> **Given passage**
= = = = = = =

ISSN 0032-9460, Problems of Information Transmission, 2009, Vol. 45, No. 4, pp. 400–405.
Pleiades Publishing, Inc., 2009.
Original Russian Text
G.Sh. Tsitsiashvili, M.A. Osipova, 2009, published in Problemy Peredachi Informatsii, 2009, Vol. 45, No. 4, pp. 115–120.
COMMUNICATION NETWORK THEORY
Parameter Estimation for Product-Form
Distributions of Queueing Networks
G. Sh. Tsitsiashvili and M. A. Osipova
Institute of Applied Mathematics, Far East Branch of the RAS, Vladivostok
Received March 17, 2009; in ﬁnal form, August 4, 2009
Abstract—Basic parameters of a queueing network are its routing matrix, arrival ﬂow rate,
and service rates at network nodes. To estimate these parameters, one has to solve a system
of balance equations. In turn, a product-form limiting distribution of the number of customers
at the network nodes is deﬁned through loading factors. Therefore, in the paper we propose to
estimate loading factors through estimates of the limiting distribution based on observations
of the number of customers at the nodes. This makes it possible to avoid solving a system
of balance equations. This algorithm is realized for Jackson networks: classical, in a random
environment, with blocked transitions.
Queueing networks are widely used in modeling communication and data transmission systems,
data processing systems, etc. [1–4]. The main mathematical tool for modeling such systems is
product-form theorems based on solving a system of balance equations. At the same time, there is
a large number of papers devoted to estimation of parameters of particular queueing systems [5–8].
However, it is quite diﬃcult to transfer these methods to estimation of parameters of queueing
networks whose modeling is based on product-form theorems.
The problem of estimating network parameters—arrival ﬂow rate, service rates at network nodes,
and routing matrix—is in a sense inverse to the modeling problem. At ﬁrst sight, it looks more
complicated than the direct problem and should include a solution of balance equations with an
indeterminate routing matrix.
Product-form limiting distribution of the number of customers at network nodes is directly
expressed through loading factors of the nodes (and some normalizing factor) but not through the
routing matrix, arrival ﬂow rate, and service rates at the nodes. Therefore, ﬁrst, it is reasonable to
concentrate upon estimating the parameters that are directly involved in the product-form limiting
distribution. Second, one has to select formulas that express these parameters through the limiting
distribution at some points. In turn, the limiting distribution at the selected points should be
approximately estimated via observations of the number of customers at the network nodes during
a large enough time interval. The quality of such approximation is characterized by well-known
ergodic theorems and the law of large numbers for Markov processes.
Thus, the proposed estimation procedure for network parameters does not involve solution of a
system of balance equations, which in a number of cases signiﬁcantly complicates computations.
In the present paper, this algorithm is realized for open and closed Jackson networks, networks in
a random environment, and networks with blocked transitions.

= = = = = = =

> **Task statement**
In the queueing network text, what does estimating loading factors from observations of the number of customers at the nodes make it possible to avoid?

> **Supplied entries**

= = = = = = =

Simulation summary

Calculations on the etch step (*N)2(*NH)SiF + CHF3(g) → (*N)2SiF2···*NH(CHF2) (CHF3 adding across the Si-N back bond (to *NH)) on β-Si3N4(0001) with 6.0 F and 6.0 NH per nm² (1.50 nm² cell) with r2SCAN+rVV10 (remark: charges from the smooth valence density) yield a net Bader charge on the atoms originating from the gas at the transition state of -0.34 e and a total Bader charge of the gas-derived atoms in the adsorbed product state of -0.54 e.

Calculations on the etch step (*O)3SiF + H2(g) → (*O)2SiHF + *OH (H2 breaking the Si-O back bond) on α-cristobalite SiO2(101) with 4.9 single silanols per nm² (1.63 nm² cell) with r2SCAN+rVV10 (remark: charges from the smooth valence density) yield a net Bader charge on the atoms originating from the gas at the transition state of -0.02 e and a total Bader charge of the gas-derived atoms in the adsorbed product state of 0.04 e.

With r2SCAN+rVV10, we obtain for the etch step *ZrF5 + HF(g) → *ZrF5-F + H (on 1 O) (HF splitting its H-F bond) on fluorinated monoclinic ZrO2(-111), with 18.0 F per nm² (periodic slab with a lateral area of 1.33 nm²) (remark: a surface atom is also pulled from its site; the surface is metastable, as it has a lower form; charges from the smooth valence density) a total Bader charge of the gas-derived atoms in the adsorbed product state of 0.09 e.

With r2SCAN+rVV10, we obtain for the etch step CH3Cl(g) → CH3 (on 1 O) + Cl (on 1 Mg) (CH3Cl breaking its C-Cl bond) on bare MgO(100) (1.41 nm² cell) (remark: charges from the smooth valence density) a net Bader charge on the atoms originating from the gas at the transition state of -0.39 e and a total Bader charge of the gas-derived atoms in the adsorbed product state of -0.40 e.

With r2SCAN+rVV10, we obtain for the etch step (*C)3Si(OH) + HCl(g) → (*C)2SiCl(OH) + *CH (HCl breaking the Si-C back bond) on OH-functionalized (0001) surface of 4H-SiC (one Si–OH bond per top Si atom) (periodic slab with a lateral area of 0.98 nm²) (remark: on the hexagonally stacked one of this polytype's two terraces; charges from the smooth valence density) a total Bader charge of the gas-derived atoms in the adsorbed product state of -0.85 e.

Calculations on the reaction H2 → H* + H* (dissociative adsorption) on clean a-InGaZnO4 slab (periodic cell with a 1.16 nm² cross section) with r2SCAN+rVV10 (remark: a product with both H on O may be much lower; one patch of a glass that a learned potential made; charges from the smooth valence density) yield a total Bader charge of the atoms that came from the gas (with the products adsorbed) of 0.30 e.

= = = = = = =

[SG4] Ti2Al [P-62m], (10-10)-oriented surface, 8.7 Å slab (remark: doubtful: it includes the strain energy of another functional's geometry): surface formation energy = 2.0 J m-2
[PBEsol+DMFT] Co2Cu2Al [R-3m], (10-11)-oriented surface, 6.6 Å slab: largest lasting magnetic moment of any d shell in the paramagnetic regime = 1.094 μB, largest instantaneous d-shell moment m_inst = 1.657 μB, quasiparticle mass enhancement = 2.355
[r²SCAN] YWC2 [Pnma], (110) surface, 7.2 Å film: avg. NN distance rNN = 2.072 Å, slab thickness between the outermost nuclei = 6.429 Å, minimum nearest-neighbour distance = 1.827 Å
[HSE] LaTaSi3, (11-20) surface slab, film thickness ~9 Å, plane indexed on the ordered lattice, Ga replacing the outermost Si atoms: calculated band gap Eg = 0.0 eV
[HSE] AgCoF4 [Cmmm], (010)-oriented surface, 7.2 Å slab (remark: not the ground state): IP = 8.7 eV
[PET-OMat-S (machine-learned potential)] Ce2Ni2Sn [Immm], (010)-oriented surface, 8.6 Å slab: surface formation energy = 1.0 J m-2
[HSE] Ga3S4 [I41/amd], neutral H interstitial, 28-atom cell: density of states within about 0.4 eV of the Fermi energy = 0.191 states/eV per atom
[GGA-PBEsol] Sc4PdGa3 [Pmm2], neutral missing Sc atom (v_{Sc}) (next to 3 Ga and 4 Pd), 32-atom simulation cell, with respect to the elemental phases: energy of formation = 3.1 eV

= = = = = = =

> **Finished exercise**
Solving a system of balance equations.